> **TASK DETAILS**
Filter the records for lines holding the string "between".

-*-

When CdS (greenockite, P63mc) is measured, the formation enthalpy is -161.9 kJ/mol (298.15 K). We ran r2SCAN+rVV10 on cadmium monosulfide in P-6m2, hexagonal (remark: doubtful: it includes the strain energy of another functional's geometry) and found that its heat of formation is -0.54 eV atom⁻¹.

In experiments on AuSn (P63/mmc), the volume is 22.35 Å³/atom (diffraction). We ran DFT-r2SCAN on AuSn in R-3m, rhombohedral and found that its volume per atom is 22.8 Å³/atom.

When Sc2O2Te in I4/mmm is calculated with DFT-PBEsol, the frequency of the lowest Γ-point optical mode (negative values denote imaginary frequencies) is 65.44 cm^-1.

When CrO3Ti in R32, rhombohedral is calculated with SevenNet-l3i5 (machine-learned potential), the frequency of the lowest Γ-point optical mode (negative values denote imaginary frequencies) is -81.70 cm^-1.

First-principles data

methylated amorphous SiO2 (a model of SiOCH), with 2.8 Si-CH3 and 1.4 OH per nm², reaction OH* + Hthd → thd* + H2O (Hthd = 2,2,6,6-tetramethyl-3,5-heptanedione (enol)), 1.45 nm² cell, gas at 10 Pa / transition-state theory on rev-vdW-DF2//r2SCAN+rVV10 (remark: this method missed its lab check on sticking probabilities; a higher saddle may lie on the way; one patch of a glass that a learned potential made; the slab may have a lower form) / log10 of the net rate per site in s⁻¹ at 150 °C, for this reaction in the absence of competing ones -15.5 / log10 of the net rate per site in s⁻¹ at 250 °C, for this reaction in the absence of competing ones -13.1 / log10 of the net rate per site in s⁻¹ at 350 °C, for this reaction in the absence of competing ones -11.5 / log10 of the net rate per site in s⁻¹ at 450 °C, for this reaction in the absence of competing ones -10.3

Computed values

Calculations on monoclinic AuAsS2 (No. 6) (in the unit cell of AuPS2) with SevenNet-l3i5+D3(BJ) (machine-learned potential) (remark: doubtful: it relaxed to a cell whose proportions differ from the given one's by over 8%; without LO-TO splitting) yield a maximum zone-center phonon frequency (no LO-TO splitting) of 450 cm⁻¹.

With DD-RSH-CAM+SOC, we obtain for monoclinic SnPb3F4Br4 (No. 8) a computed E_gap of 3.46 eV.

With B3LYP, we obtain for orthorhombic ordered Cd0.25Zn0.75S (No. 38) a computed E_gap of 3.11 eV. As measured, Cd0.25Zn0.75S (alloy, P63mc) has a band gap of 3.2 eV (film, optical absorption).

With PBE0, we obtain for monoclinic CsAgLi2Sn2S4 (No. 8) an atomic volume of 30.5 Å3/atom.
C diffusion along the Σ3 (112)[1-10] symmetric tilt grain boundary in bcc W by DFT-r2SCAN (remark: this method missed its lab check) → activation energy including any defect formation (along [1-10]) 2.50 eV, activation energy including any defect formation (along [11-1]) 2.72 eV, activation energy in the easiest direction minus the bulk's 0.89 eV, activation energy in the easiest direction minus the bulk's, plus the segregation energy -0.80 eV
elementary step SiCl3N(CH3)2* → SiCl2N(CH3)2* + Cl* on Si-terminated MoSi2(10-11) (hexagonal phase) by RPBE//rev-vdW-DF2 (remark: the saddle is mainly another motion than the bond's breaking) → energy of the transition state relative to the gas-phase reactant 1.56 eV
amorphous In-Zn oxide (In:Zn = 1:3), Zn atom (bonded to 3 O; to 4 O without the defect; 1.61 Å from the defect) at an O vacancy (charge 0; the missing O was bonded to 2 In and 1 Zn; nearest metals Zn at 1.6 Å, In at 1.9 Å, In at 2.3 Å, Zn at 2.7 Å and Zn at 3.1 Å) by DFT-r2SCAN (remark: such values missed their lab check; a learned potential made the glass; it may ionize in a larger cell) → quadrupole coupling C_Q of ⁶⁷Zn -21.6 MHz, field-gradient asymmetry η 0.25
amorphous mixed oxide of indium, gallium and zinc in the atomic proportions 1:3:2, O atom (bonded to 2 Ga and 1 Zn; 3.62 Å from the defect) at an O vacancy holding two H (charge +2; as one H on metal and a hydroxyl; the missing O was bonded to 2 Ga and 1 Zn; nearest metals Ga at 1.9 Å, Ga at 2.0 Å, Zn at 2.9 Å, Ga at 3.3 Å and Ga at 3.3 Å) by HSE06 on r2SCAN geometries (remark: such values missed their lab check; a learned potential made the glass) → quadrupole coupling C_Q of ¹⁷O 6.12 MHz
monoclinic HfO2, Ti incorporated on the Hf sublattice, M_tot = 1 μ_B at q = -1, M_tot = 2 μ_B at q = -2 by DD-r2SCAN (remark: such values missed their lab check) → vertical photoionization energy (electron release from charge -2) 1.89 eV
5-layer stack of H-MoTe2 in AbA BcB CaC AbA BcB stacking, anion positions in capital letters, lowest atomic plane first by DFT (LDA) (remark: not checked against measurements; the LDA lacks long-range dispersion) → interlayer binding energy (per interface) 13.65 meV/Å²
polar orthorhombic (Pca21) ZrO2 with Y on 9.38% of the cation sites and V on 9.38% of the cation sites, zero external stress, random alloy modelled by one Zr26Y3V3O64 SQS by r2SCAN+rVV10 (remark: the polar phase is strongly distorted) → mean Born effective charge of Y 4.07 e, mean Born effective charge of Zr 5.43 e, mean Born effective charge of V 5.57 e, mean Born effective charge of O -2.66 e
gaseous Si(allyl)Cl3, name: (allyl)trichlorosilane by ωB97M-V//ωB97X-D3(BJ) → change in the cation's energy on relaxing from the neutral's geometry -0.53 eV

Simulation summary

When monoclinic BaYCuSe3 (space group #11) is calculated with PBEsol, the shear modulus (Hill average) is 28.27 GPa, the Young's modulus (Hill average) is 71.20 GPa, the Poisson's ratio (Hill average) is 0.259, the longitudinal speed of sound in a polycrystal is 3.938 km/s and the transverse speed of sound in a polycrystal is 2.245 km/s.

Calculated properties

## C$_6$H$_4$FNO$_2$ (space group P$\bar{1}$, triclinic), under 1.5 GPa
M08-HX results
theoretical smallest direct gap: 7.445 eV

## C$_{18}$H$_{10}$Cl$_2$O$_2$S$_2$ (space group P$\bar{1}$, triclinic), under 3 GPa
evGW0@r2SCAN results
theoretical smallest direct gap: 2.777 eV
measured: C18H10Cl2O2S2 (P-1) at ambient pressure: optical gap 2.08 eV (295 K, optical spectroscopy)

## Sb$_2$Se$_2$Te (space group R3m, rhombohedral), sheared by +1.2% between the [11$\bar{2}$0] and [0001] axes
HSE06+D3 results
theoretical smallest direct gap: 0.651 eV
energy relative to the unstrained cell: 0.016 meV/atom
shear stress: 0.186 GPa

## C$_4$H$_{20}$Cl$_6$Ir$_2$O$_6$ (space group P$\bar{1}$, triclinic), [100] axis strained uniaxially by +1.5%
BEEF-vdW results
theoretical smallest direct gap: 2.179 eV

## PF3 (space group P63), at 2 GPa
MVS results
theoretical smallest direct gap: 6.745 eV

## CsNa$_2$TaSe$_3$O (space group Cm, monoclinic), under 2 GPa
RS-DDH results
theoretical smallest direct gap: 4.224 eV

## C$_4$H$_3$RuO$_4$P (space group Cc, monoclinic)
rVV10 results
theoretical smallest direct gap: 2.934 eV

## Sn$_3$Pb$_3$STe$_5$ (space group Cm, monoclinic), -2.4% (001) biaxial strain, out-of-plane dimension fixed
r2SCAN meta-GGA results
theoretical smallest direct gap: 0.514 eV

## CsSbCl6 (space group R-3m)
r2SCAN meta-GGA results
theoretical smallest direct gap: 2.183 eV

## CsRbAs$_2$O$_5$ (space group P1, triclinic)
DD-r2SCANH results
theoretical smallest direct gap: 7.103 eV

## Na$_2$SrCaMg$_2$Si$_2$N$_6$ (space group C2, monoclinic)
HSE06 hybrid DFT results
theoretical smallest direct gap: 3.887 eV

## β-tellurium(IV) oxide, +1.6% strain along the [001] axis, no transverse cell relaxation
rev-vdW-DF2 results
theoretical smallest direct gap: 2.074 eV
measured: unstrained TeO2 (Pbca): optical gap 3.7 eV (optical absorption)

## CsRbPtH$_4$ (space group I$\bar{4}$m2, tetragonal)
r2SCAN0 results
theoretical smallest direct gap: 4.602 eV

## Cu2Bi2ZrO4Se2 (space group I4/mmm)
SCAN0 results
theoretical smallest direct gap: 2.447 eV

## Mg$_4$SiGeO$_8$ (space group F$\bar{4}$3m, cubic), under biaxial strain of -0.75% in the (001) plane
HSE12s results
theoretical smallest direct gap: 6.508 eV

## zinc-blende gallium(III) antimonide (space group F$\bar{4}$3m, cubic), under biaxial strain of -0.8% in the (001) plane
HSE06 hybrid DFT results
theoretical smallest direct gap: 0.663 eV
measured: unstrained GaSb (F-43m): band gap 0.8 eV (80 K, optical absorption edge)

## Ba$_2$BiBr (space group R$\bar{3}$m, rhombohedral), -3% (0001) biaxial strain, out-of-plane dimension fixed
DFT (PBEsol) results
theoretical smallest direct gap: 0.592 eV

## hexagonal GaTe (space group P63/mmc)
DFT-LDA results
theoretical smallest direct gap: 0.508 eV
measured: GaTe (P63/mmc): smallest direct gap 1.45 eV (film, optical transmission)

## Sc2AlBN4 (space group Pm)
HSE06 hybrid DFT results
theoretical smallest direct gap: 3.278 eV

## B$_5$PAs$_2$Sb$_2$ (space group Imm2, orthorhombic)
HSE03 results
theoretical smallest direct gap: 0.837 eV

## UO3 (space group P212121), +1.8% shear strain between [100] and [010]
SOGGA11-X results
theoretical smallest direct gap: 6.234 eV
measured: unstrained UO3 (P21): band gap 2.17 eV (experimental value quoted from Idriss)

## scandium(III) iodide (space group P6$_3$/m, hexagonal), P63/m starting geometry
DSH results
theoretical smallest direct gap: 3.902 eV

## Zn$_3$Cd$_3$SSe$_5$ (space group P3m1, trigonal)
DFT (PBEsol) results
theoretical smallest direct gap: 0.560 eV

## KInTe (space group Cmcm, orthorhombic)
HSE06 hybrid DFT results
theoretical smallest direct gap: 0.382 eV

-*-

> **RESPONSE AREA**
## Sb$_2$Se$_2$Te (space group R3m, rhombohedral), sheared by +1.2% between the [11$\bar{2}$0] and [0001] axes
## UO3 (space group P212121), +1.8% shear strain between [100] and [010]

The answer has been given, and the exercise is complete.